Work required:
Every line below between the line holding "net spin magnetization integrated over the cell: 1" and the line holding "According to SCAN, ZnLa$_3$O", inclusive, should be repeated exactly, and all other lines omitted.

Materials provided:
DFT results

| Compound | Case | Functional | Remark | Result |
|---|---|---|---|---|
| CCHCHCHCCH2CH2CO adsorbed on Rh(111) | - | r2SCAN+rVV10//rev-vdW-DF2 | the same calculation in rev-vdW-DF2 missed its lab check; the slab's lower magnetic state isn't used | formation energy relative to CH₄(g), H₂O(g) and H₂(g) 7.58 eV |
| SiF(CH₃)₂/Pt(111) | - | RPBE//rev-vdW-DF2 | the same calculation in rev-vdW-DF2 missed its lab check | reaction energy of formation from gaseous CH₄, SiH₄, HF and H₂ -1.19 eV |
| CHNH/MoSi₂(101̄1) (hexagonal phase, Si termination) | - | RPBE//rev-vdW-DF2 | the same calculation in rev-vdW-DF2 missed its lab check | formation energy relative to CH₄(g), NH₃(g) and H₂(g) 1.56 eV |
| F_i in a-In-Ga-Zn-O (In:Ga:Zn = 1:3:6) | mean over 3 sites with 1 In + 2 Zn around the defect's anion, Fermi level at the conduction band minimum, against ½F2 | DFT-HSE06 | a learned potential made the glass; not checked against measurements | formation energy at charge -1 -3.34 eV |
| cyclo-[C(C(C)(CH₂))CCC(CH₃)(O)CHCH] on Ru(101̄1) | - | rev-vdW-DF2 | this method missed its lab check | formation energy relative to CH₄(g), H₂O(g) and H₂(g) 8.67 eV |
| one added water molecule (whole or as two hydroxyls) in amorphous In-Ga-Zn oxide (In:Ga:Zn = 2:3:1) | at a site beside a void where it rests at charge 0 as two hydroxyls, with O bonded to In at 2.09 Å, In at 2.21 Å, and O bonded to Zn at 1.94 Å, In at 2.14 Å, Fermi level at the conduction band minimum, against water vapour | HISS | a learned potential made the glass; not checked against measurements, and a related check on crystals missed; without dispersion; one site in one model | formation energy at charge 0 -0.95 eV |
| nitrogen incorporated in place of oxygen in an amorphous oxide of In, Ga and Zn in the atomic ratio 5:1:3 | at an O site originally bonded to Ga at 1.88 Å, In at 2.16 Å, In at 2.18 Å, In at 2.23 Å, Fermi level at the conduction band minimum, against ½N2 and ½O2 | DFT-HSE06 | a learned potential made the glass; not checked against measurements, and a related check on crystals missed; a single hole may be bound too weakly; one site in one model | formation energy at charge 0 5.13 eV |
| nitrogen incorporated in place of oxygen in an amorphous oxide of In, Ga and Zn in the atomic ratio 4:1:1 | at an O site originally bonded to In at 2.05 Å, In at 2.18 Å, In at 2.26 Å, In at 2.46 Å, Fermi level at the conduction band minimum, against ½N2 and ½O2 | DD-PBE0 | a learned potential made the glass; not checked against measurements, and a related check on crystals missed; one site in one model | formation energy at charge +1 5.53 eV; formation energy at charge -1 4.15 eV |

Calculated properties

1. fcc Ir in Fm-3m, at 4 GPa: PBEsol bulk modulus 410 GPa [measured: Ir (fcc, Fm-3m) at ambient pressure: bulk modulus = 383 GPa (powder, 300 K, diamond-anvil cell x-ray diffraction)]
2. beta-PbF$_{2}$: PBEsol bulk modulus 78 GPa [measured: bulk modulus = 61.07 GPa (fluorite, 300 K, adiabatic, from single-crystal elastic constants, ultrasonic pulse)]
3. HfVGe$_{2}$ in P4/mmm: r²SCAN (remark: not the ground state; doubtful) bulk modulus 112 GPa
4. zinc-blende InSb in F$\bar{4}$3m, at 6 GPa: PBEsol bulk modulus 70 GPa [measured: InSb (zincblende, F-43m) at ambient pressure: bulk modulus = 48 GPa (low-temperature limit)]
5. Sn in P6$_{3}$/mmc: PET-OMAD-S (machine-learned potential) bulk modulus 41 GPa [measured: Sn (I41/amd): bulk modulus = 58.2 GPa (cast)]
6. diamond-cubic Ge: PBEsol bulk modulus 68 GPa [measured: bulk modulus = 77 GPa (experimental reference value)]
7. Na$_{2}$Te in Fm$\bar{3}$m: PBEsol bulk modulus 20 GPa
8. L10 PdAg in P4/mmm: PBEsol bulk modulus 158 GPa
9. ordered Sn$_{0.5}$Ge$_{0.25}$Si$_{0.25}$ in P$\bar{4}$m2: LDA bulk modulus 61 GPa
10. zinc-blende BAs, +1.6% uniaxial strain along [001]: PBEsol bulk modulus 135 GPa [measured: unstrained BAs (zinc blende, F-43m): bulk modulus = 148 GPa]
11. Sc$_{4}$SN$_{3}$ in Pm$\bar{3}$m: PBE bulk modulus 163 GPa
12. antifluorite Li$_{2}$Se in Fm$\bar{3}$m: PBEsol bulk modulus 35 GPa
13. inverse perovskite Sr$_{3}$NSb, +2.4% biaxial strain in the (111) plane: PBEsol bulk modulus 43 GPa
14. B2 CoGa in Pm$\bar{3}$m: MACE-MPA-0 (machine-learned potential) bulk modulus 178 GPa
15. RhO$_{2}$ in P4$_{2}$/mnm: PBEsol bulk modulus 269 GPa
16. cubic CdF$_{2}$, on the lattice of HgF2: PBEsol bulk modulus 70 GPa [measured: unstrained CdF2 (fluorite, Fm-3m): bulk modulus = 105.4 GPa (295 K, adiabatic, ultrasonic pulse)]
17. SrTl in Pm$\bar{3}$m: PBEsol bulk modulus 30 GPa
18. W$_{5}$Ti$_{3}$ in R32: PBEsol bulk modulus 232 GPa
19. brucite MgH2O2 in P-3m1, at 6 GPa: PBE+D3(BJ) bulk modulus 91 GPa [measured: MgH2O2 (brucite, P-3m1) at ambient pressure: bulk modulus = 39.6 GPa]
20. ordered Cd$_{0.5}$Zn$_{0.5}$Te in R3m: PBEsol bulk modulus 45 GPa
21. LiNi2Si in Fm-3m: PBEsol bulk modulus 165 GPa
22. Si4GeC3 in P-43m: PET-OMAD-S (machine-learned potential) bulk modulus 159 GPa
23. NbRu$_{2}$Ir in P4/mmm: PET-MAD-S 1.6 (machine-learned potential) bulk modulus 253 GPa
24. AgCuSn in R3m: PBEsol bulk modulus 90 GPa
## zincblende GaP (#216), Pt substitutional on Ga, 1 in every 27 substituted
LDA results
calculated energy of the lowest unoccupied state relative to the highest occupied state: 0.000 eV

## Mo₃VSeTe₇ (#156)
r2SCAN results
calculated energy of the lowest unoccupied state relative to the highest occupied state: 0.062 eV

## trirutile Ta₂VO₆, C substitutional on O (site 1 of 2), 1 in every 24 substituted
OFR2 results
remark: not the ground state
calculated energy of the lowest unoccupied state relative to the highest occupied state: 0.000 eV

## cadmium mercury selenide Cd₃Hg₂Se₅ (#8), In substitutional on Cd (site 2 of 2), 1 in every 9 substituted
PBEsol results
calculated energy of the lowest unoccupied state relative to the highest occupied state: 0.000 eV

## Cd2HgS2Te (Imm2)
PBEsol+D3(BJ) results
calculated energy of the lowest unoccupied state relative to the highest occupied state: 0.133 eV

## Cu₂CdSnS₃Se (#8), neutral Sn antisite on the S site (site 1 of 2), supercell size: 32 atoms
r2SCAN+rVV10 results
calculated energy of the lowest unoccupied state relative to the highest occupied state: 0.000 eV

## TiGe₃O₈ (#10), neutral Ti monovacancy, supercell size: 48 atoms
DD-RSH-CAM results
calculated energy of the lowest unoccupied state relative to the highest occupied state: 1.930 eV
net spin magnetization integrated over the cell: 4 Bohr magnetons
largest local magnetic moment (spin contribution): 0.856 Bohr magnetons

## potassium tantalum oxide KTaO₃ (#221), P substitutional on O, 1 in every 24 substituted
HISS results
calculated energy of the lowest unoccupied state relative to the highest occupied state: 1.526 eV
net spin magnetization integrated over the cell: 1 Bohr magnetons
largest local magnetic moment (spin contribution): 0.507 Bohr magnetons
Si(111), with one H on each top Si atom, etch step (*Si)GeH2(OH) + H2O(g) → *SiH + GeH2(OH)2(g) (H2O breaking the last Ge-Si back bond), 1.15 nm² cell; transition-state theory on RPBE//r2SCAN+rVV10 (remark: r2SCAN+rVV10 missed its lab check on barriers; the reference surface relaxed to a lower form); log10 of the rate of crossing the barrier in s⁻¹ (from the gas at 1 Torr, per free site, 25 °C): -25.2; log10 of the rate of crossing the barrier in s⁻¹ (from the gas at 1 Torr, per free site, 250 °C): -13.4; log10 of the rate of crossing the barrier in s⁻¹ (from the gas at 1 Torr, per free site, 600 °C): -7.0
Ge(111) surface with Cl termination, reaction GeH2(g) + Cl* → GeH2Cl* (insertion in a surface bond) at a surface Ge atom, lateral cell area of 1.25 nm²; transition-state theory on HSE06-D3(BJ)//r2SCAN+rVV10 with a ωB97M-V cluster correction (remark: not checked against measurements; other bonds change too; the saddle may be that of another motion); log10 of the rate of crossing the barrier in s⁻¹ (from the gas at 1 Torr, per free site, 300 °C): 3.3; log10 of the rate of crossing the barrier in s⁻¹ (from the gas at 1 Torr, per free site, 400 °C): 3.0; log10 of the rate of crossing the barrier in s⁻¹ (from the gas at 1 Torr, per free site, 500 °C): 2.8; log10 of the rate constant of crossing the barrier in s⁻¹ (from the adsorbed state, 300 °C): 10.2; log10 of the rate constant of crossing the barrier in s⁻¹ (from the adsorbed state, 400 °C): 10.6; log10 of the rate constant of crossing the barrier in s⁻¹ (from the adsorbed state, 500 °C): 10.8
alpha-cristobalite SiO$_2$ (101) surface, single silanol coverage 4.9 /nm², reaction O-Mo(NtBu)2(NMe2)* + H2O → O-Mo(NtBu)2(OH)* + HNMe2 (co-reactant's ligand exchange; following O-H* + Mo(NtBu)2(NMe2)2 → O-Mo(NtBu)2(NMe2)* + HNMe2; the grafted Mo is bonded to one O of the surface), lateral cell area of 1.63 nm²; transition-state theory on HSE06-D3(BJ)//r2SCAN+rVV10 (remark: r2SCAN+rVV10 missed its lab check on barriers; the products lie above the transition 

Calculated properties

According to SCAN, ZnLa$_3$O (Pm$\bar{3}$m, No. 221) (remark: doubtful) has a density of states within about 0.2 eV of the Fermi level of 0.590 states/eV per atom.
At the MS1 level, Mg2PtPd (P4/mmm) shows a formation energy of -0.83 eV per atom.
At the r2SCAN level, RbAg$_3$Te$_2$ (P$\bar{3}$m1, No. 164) ((0001) biaxial strain, ε = +0.8%) shows a static dielectric constant of 7.0.
According to r2SCAN, Sn$_5$Ge$_2$Si$_3$ (Imm2, No. 44) ((100) biaxial strain, ε = -0.8%) has a longest distance from Si to its first shell of neighbours of 2.603 Å and a strain normal to the (100) plane of 0.600 %.
As measured, MoCo2B4 (Immm) has a volume of 8.34 Å³/atom (diffraction). According to r2SCAN, MoCo$_2$B$_4$ (Immm, No. 71) has a volume of 8.1 Å³ per atom.
At the PBEsol level, AuPbBi (F$\bar{4}$3m, No. 216) shows a volume of 27.8 Å³ per atom.
According to HSE06, GaAl2N2As (I-4m2) (remark: doubtful: it includes the strain energy of another functional's geometry) has a formation energy of -0.56 eV per atom.
At the OFR2 level, ScInSe$_2$O$_6$F$_2$ (Pm, No. 6) (remark: doubtful) shows a mean electron effective mass of 0.97 electron masses.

{"compound": "SrAgAs", "space_group": "P6_3/mmc", "method": "HSE06 with spin-orbit coupling", "computed band gap [eV]": 0.36}
{"compound": "copper diphosphide", "space_group": "P2_1/c", "method": "hybrid DFT (HSE06)", "computed band gap [eV]": 1.53, "expt.": "band gap 1.55 eV (optical absorption edge at room temperature)"}
{"compound": "KGaO2", "space_group": "I-42d", "method": "hybrid DFT (HSE06)", "computed band gap [eV]": 4.82}
{"compound": "magnesium selenide", "space_group": "I-43m", "method": "hybrid DFT (HSE06)", "computed band gap [eV]": 3.70, "expt.": "MgSe (zinc blende, F-43m): band gap 4.05 eV (300 K)"}
{"compound": "CaPb2OsO6", "space_group": "P2_1/c", "method": "r2SCAN+rVV10", "computed band gap [eV]": 0.00}
{"compound": "indium(I) tetrafluoroborate", "space_group": "F-43m", "method": "hybrid DFT (HSE06)", "computed band gap [eV]": 5.47}
{"compound": "Na3Li4Cu2Cl11", "space_group": "P-1", "method": "DFT (r2SCAN)", "computed band gap [eV]": 1.33}
{"compound": "K2PdF4", "space_group": "I4/mmm", "method": "hybrid DFT (HSE06)", "computed band gap [eV]": 4.48}
{"compound": "CsNaBa2U2O9", "space_group": "P-3m1", "method": "hybrid DFT (HSE06)", "computed band gap [eV]": 3.77}
{"compound": "CaNiO3", "space_group": "R-3c", "method": "hybrid DFT (HSE06)", "computed band gap [eV]": 0.42}
{"compound": "Li15Lu16AuO32", "space_group": "Pmm2", "method": "hybrid DFT (HSE06)", "computed band gap [eV]": 4.23}
{"compound": "Pt3BrCl5", "space_group": "P1", "method": "hybrid DFT (HSE06)", "computed band gap [eV]": 2.64}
Calculated properties

evGW0@r2SCAN gives Cs2Cd2BrCl5 (space group Cm) (on the lattice of Cs2Pb2BrCl5) a computed band gap of 5.2 eV. HSE06 predicts that V6CuPd (space group Pm-3) has a volume of 13 Å³ per atom. PBEsol gives Cu4Zn2Si2Se7S (space group Pm) a bulk modulus of 75 GPa. MACE-MPA-0 (machine-learned potential) gives MgAu2Se4 (space group I41/a) a lowest optical phonon at the zone centre (negative if imaginary) of -65.89 cm⁻¹. PBEsol predicts that Sc3AgGa2 (space group P4/mmm) has a bulk modulus of 88 GPa. HSE06 predicts that chalcopyrite CdSiAs2 (space group I-42d) has a computed band gap of 1.5 eV. Experimentally, CdSiAs2 (I-42d) has a band gap of 1.55 eV (chalcopyrite, at Γ). PBEsol predicts that SrCa2SnO (space group P4/mmm) (remark: doubtful: the cell and its end members may not have kept one structure) has an energy of mixing from Ca3SnO and Sr3SnO in the Pm-3m structure of 23.01 meV/atom. HSE06 gives SnGeSi6 (space group Pmm2) (+1.5% shear strain between [010] and [001]) a lowest optical phonon at the zone centre (negative if imaginary) of 78.13 cm⁻¹. PET-OMAD-S (machine-learned potential) gives BaCdSn (space group P63/mmc) a shear modulus (Hill average) of 21.87 GPa, a Young's modulus (Hill average) of 53.15 GPa, an elastic constant C11 of 85.26 GPa, an elastic constant C12 of 18.47 GPa, an elastic constant C13 of 22.73 GPa and an elastic constant C33 of 26.56 GPa. r²SCAN predicts that KBaSrO6I (space group R3) has a bulk modulus of 47 GPa. SevenNet-l3i5 (machine-learned potential) gives LiLuNiSn (space group F-43m) a volume of 17 Å³ per atom. PBEsol predicts that RbLiS (space group P-6m2) has a lowest optical phonon at the zone centre (negative if imaginary) of 111.1 cm⁻¹, a mean lattice thermal conductivity at 300 K of 2.540 W/(m K), a lattice thermal conductivity across the c axis at 300 K of 2.923 W/(m K), a lattice thermal conductivity along the c axis at 300 K of 1.774 W/(m K) and a mean lattice thermal conductivity at 300 K with a single isotope of each element of 2.599 W/(m K).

Your response:
net spin magnetization integrated over the cell: 1 Bohr magnetons
largest local magnetic moment (spin contribution): 0.507 Bohr magnetons
Si(111), with one H on each top Si atom, etch step (*Si)GeH2(OH) + H2O(g) → *SiH + GeH2(OH)2(g) (H2O breaking the last Ge-Si back bond), 1.15 nm² cell; transition-state theory on RPBE//r2SCAN+rVV10 (remark: r2SCAN+rVV10 missed its lab check on barriers; the reference surface relaxed to a lower form); log10 of the rate of crossing the barrier in s⁻¹ (from the gas at 1 Torr, per free site, 25 °C): -25.2; log10 of the rate of crossing the barrier in s⁻¹ (from the gas at 1 Torr, per free site, 250 °C): -13.4; log10 of the rate of crossing the barrier in s⁻¹ (from the gas at 1 Torr, per free site, 600 °C): -7.0
Ge(111) surface with Cl termination, reaction GeH2(g) + Cl* → GeH2Cl* (insertion in a surface bond) at a surface Ge atom, lateral cell area of 1.25 nm²; transition-state theory on HSE06-D3(BJ)//r2SCAN+rVV10 with a ωB97M-V cluster correction (remark: not checked against measurements; other bonds change too; the saddle may be that of another motion); log10 of the rate of crossing the barrier in s⁻¹ (from the gas at 1 Torr, per free site, 300 °C): 3.3; log10 of the rate of crossing the barrier in s⁻¹ (from the gas at 1 Torr, per free site, 400 °C): 3.0; log10 of the rate of crossing the barrier in s⁻¹ (from the gas at 1 Torr, per free site, 500 °C): 2.8; log10 of the rate constant of crossing the barrier in s⁻¹ (from the adsorbed state, 300 °C): 10.2; log10 of the rate constant of crossing the barrier in s⁻¹ (from the adsorbed state, 400 °C): 10.6; log10 of the rate constant of crossing the barrier in s⁻¹ (from the adsorbed state, 500 °C): 10.8
alpha-cristobalite SiO$_2$ (101) surface, single silanol coverage 4.9 /nm², reaction O-Mo(NtBu)2(NMe2)* + H2O → O-Mo(NtBu)2(OH)* + HNMe2 (co-reactant's ligand exchange; following O-H* + Mo(NtBu)2(NMe2)2 → O-Mo(NtBu)2(NMe2)* + HNMe2; the grafted Mo is bonded to one O of the surface), lateral cell area of 1.63 nm²; transition-state theory on HSE06-D3(BJ)//r2SCAN+rVV10 (remark: r2SCAN+rVV10 missed its lab check on barriers; the products lie above the transition 

Calculated properties

According to SCAN, ZnLa$_3$O (Pm$\bar{3}$m, No. 221) (remark: doubtful) has a density of states within about 0.2 eV of the Fermi level of 0.590 states/eV per atom.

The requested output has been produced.